--- HOW TO COMPLETE THIS TASK ---
Go line by line through the data below and work out how many lines contain "another"; the answer is that number alone.

--- RECORD EXCERPTS ---
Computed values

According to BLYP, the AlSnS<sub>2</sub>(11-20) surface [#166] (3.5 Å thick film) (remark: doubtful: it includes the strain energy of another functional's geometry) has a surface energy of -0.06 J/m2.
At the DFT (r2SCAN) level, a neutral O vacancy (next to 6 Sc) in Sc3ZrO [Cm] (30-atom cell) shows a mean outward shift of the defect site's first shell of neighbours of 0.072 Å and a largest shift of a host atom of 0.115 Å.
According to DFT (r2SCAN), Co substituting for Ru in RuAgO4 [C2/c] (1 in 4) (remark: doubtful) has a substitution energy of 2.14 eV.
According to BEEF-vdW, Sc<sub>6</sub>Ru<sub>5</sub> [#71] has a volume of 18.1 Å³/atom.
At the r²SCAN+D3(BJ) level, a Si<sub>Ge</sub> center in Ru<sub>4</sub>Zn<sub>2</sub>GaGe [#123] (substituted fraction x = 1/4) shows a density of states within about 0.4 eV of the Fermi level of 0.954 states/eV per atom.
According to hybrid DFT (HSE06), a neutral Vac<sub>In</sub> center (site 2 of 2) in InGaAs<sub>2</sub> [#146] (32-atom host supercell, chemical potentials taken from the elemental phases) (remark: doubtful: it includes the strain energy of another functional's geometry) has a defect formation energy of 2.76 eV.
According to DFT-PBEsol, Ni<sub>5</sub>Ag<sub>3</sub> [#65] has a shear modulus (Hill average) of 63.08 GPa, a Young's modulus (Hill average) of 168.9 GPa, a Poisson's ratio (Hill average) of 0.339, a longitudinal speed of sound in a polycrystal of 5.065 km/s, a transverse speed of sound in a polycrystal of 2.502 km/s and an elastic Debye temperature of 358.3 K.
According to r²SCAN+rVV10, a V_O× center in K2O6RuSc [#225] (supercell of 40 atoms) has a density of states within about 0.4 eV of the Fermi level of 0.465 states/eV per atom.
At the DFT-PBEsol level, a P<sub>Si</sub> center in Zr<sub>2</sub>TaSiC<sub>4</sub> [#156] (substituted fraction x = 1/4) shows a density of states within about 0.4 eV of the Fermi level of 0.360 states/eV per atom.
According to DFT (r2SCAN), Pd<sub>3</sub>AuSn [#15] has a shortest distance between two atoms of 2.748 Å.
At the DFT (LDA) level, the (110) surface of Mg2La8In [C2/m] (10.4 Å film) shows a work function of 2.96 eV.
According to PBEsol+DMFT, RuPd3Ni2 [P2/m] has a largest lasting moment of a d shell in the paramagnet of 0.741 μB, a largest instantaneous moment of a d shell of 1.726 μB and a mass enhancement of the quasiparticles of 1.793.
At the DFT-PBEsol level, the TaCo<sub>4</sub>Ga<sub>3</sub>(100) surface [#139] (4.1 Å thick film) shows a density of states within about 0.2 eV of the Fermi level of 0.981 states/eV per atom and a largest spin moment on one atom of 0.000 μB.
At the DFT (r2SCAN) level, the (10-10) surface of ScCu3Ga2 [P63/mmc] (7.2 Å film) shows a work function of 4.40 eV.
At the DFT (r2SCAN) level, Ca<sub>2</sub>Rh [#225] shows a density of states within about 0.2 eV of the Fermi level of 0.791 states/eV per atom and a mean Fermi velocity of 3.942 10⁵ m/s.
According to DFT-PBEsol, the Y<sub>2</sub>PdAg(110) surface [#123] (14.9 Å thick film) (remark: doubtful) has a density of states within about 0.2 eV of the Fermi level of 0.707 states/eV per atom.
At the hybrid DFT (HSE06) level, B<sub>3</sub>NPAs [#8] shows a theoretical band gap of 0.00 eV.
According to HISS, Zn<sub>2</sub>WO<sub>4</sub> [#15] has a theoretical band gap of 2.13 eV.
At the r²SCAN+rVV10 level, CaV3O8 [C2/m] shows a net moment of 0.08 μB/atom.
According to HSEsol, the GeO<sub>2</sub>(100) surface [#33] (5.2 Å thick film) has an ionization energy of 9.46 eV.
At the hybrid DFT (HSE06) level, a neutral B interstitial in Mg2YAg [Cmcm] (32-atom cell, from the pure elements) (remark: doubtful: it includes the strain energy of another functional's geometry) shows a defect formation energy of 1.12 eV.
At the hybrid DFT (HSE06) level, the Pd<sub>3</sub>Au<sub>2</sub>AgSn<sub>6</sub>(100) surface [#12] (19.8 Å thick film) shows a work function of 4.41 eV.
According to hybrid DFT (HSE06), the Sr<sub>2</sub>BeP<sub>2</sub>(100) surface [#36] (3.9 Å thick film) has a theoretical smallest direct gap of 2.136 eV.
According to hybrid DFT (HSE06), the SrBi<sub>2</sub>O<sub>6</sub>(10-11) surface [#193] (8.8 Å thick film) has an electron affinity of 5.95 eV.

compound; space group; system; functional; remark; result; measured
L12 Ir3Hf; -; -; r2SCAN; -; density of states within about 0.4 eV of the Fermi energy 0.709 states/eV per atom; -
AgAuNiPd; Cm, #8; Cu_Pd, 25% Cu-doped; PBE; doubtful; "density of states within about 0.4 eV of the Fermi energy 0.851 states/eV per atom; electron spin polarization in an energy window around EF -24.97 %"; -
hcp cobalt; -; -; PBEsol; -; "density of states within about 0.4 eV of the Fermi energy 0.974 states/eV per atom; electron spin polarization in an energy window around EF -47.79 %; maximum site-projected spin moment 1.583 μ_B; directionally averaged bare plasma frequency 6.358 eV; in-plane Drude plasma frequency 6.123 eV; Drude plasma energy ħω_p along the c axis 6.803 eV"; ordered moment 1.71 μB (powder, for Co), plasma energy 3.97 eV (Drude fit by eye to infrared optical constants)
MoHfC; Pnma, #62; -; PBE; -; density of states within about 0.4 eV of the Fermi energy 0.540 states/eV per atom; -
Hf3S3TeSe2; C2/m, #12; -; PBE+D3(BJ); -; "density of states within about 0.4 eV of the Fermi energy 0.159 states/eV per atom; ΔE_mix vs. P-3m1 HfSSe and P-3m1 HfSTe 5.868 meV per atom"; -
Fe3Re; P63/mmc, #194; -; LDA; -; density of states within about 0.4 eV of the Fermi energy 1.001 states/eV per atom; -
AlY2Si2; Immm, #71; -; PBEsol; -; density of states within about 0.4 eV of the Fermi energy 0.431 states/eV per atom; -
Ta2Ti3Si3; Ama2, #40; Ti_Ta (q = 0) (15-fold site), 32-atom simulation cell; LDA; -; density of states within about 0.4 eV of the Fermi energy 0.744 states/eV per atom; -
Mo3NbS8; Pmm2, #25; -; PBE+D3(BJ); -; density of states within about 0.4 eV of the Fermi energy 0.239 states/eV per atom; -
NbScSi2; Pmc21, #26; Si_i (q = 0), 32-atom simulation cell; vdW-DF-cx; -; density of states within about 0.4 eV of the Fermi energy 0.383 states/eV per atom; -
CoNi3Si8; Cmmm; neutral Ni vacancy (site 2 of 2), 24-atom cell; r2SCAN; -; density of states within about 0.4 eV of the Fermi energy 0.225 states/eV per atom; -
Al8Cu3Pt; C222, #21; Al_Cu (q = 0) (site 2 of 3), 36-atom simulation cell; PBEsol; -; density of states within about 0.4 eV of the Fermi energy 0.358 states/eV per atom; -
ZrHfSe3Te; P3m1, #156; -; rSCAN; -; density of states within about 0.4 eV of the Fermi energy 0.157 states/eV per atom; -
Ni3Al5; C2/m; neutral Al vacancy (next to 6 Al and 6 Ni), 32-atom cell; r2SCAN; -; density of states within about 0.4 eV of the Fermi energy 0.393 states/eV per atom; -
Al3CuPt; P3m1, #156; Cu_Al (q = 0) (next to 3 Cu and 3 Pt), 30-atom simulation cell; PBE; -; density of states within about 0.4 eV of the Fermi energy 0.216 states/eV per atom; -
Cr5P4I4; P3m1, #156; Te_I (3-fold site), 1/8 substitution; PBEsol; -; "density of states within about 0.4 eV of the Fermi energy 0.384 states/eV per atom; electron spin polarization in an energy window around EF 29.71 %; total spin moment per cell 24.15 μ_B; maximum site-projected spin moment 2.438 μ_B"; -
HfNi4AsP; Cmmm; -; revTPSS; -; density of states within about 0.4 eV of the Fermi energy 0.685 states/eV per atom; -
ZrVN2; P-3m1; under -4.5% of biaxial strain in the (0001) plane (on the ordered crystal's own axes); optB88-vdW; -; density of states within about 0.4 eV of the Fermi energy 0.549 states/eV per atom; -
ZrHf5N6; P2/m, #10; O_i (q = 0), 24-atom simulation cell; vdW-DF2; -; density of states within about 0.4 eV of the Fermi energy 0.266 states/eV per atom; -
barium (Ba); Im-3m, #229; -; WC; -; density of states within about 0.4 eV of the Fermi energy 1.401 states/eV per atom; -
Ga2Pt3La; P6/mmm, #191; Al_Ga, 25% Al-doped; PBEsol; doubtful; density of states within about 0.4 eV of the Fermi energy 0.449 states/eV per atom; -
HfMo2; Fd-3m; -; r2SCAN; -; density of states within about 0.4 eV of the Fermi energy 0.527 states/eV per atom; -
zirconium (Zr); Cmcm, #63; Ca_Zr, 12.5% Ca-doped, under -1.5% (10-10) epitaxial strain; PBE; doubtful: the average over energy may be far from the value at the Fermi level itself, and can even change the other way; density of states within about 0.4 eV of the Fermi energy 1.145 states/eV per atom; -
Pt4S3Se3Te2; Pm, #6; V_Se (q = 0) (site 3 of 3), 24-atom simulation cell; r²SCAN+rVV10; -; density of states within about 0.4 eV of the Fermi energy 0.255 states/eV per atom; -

--- EXERCISE ANSWER ---
3